A closed low-pressure weather system is circulating air counter-clockwise, Rogers said, providing a direct route south for particulates from fires in the Canadian province of Quebec.

“Once it gets into the atmosphere, it travels very quickly,” Rogers said.

According to the U.S. Environmental Protection Agency, particulates, or PM 2.5, refer to smoke or soot particles with diameters 2.5 micrometers or smaller, which are small enough to cause health problems if inhaled. A human hair, by comparison, is about 70 micrometers thick.

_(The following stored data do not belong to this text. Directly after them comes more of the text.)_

ML-hybrid DFT (HSE06) predicts that the (0001) surface plane of PtNa2TeO6 (No. 163) (from the bulk band edges) has an E_vac − E_VBM of 5.33 eV.

ML-hybrid DFT (HSE06) gives the (031) surface plane of AgCs2I3 (No. 62) (from the bulk band edges) an E_vac − E_VBM of 5.68 eV.

ML-hybrid DFT (HSE06) gives the (30-1) surface plane of Fe9CuO10 (No. 12) (from the bulk band edges) an E_vac − E_VBM of 4.34 eV.

ML-DFT (r2SCAN) gives the (101) surface of LiBC2O6 (I-42d) (from the bulk band edges) an E_vac − E_VBM of 8.29 eV.

ML-r2SCAN+U gives the (11-26) surface of Y2(SO4)3 (R-3c) (from the bulk band edges) an E_vac − E_VBM of 8.12 eV.

ML-hybrid DFT (HSE06) predicts that the (100) surface of Li2HfS3 (Cmc21) (from the bulk band edges) has an E_vac − E_VBM of 6.33 eV.

ML-hybrid DFT (HSE06) gives the (100) surface of NbVO5 (Pa-3) (from the bulk band edges) an E_vac − E_VBM of 9.84 eV.

ML-DFT (r2SCAN) predicts that the (010) surface plane of PtF4 (platinum(IV) fluoride) (No. 43) (from the bulk band edges) has an E_vac − E_VBM of 9.85 eV.

ML-hybrid DFT (HSE06) gives the (0001) surface plane of ScAgSe2 (No. 166) (from the bulk band edges) an E_vac − E_VBM of 4.55 eV.

ML-hybrid DFT (HSE06) gives the (110) surface plane of GdRb3As2S8 (No. 15) (from the bulk band edges) an E_vac − E_VBM of 6.12 eV.

ML-hybrid DFT (HSE06) predicts that the (111) surface of Cs2PtH6 (Fm-3m) (from the bulk band edges) has an E_vac − E_VBM of 5.63 eV.

ML-DFT (r2SCAN) predicts that the (111) surface plane of Ag2SO3 (silver(I) sulfite) (No. 14) (from the bulk band edges) has an E_vac − E_VBM of 5.90 eV.

ML-DFT (r2SCAN) gives the (33-1) surface plane of Sc3Cs3Te2O6 (No. 9) (from the bulk band edges) an E_vac − E_VBM of 3.39 eV.

ML-hybrid DFT (HSE06) gives the (10-1) surface of MgOs2O6 (C2/m) (from the bulk band edges) an E_vac − E_VBM of 7.08 eV.

ML-r2SCAN+rVV10 gives the (110) surface plane of BiAgRb2 (No. 63) (from the bulk band edges) an E_vac − E_VBM of 2.49 eV.

ML-hybrid DFT (HSE06) predicts that the (001) surface plane of Al3Ga2B3O12 (No. 14) (from the bulk band edges) has an E_vac − E_VBM of 9.06 eV.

Estimates from a network trained on simulations (not first-principles results)

According to ML-r2SCAN+rVV10, C8H8Cl2N4Pd (P-1, triclinic) has a hole mass of 9 m_e. According to ML-r2SCAN+D3, a-Si27Te49Se24 (remark: a learned potential made the glass) has a predicted gap without tail states of 1.5 eV. At the ML-r2SCAN+U level, Li4CrF6 (P21/c) shows a predicted band gap of 2.3 eV. At the ML-r2SCAN with HSE06 band edges level, a germanium-for-selenium substitution in RbNi2Se3 (P-3m1, trigonal) (remark: further charges may be stable) shows a transition level above valence band (0/-1) of 1.0 eV. According to ML-r2SCAN, averaged at 300 K, over all directions, Sr4ThO2(O2)4 (I4/m, tetragonal) has a mean hole mass of 4 mₑ. According to ML-hybrid DFT (HSE06), the (001) surface of Sr2NbGeSe4BrO14 (P2/m) (from the bulk band edges) has an ionization potential of 7.3 eV. According to ML-DFT (r2SCAN), NaDyP4O12 (C2/c, monoclinic) (temperature: 300 K) has an isotopically pure lattice thermal conductivity of 1.8 W/(m K). At the ML-DFT (r2SCAN) level, V deposited on O-terminated diamond(110) shows an interface energy of -4.5 J/m². At the ML-DFT (r2SCAN) level, Y2ZrAlN (P4/mmm, tetragonal) shows a resistivity at 300 K of 36 μΩ cm. According to ML-DFT (r2SCAN), Cu3Zn5 (Cmmm, orthorhombic) has a bulk modulus of 126 GPa. At the ML-DFT (r2SCAN) level, a (0001)-oriented SrZr4(PO4)6 surface (R-3, rhombohedral) (from the bulk band edges) shows an ionization potential of 8.2 eV. At the ML-r2SCAN+U level, ScRhTiO6 (P4_2nm, tetragonal) shows a formation energy of -2.5 eV/atom.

The U.S. Air Quality Index, which measures ground-level ozone and particulates in the atmosphere on a zero-to-500 scale, was reporting a “moderate” AQI of 84 in Smithfield as of 11 a.m. Thursday. An AQI of 50 or below is considered “good” or “green,” while a value of 100 or higher is considered “unhealthy” or “code red.” Smithfield is expected to reach a code red score of 151 by Thursday afternoon.

Today should be “the worst of it,” Rogers said, but he predicted the area could still see “code orange” pollution levels on Friday, which would range from 100 to 150 on the AQI scale.

Ground-level ozone, the other component of the AQI, refers to the colorless gas formed by the reaction of sunlight with industrial and vehicle emissions, and typically occurs in hot, dry weather, according to the DEQ. Smithfield’s ozone levels are expected to stay below 50 or “green.”

According to Associated Press reporting, Canadian officials are predicting this spring and summer to be the nation’s worst wildfire season ever. Canadian officials have asked other countries for help in battling more than 400 separate wildfires, about 100 of which were deemed “out of control” as of Wednesday in Quebec.

The Virginia High School League’s “Spring Jubilee” June 9 semifinal games in Spotsylvania County, where Smithfield High School’s baseball team and boys and girls soccer teams are to compete, were still on as of Thursday. VHSL staff have “closely monitored the Air Quality Index” and “the forecast does not show those areas in red for Friday and Saturday,” states a June 8 VHSL news release.

Editor’s note: This story was updated at 2:29 p.m. on June 8 with information on how the smoke will affect Smithfield High School’s state semifinal games.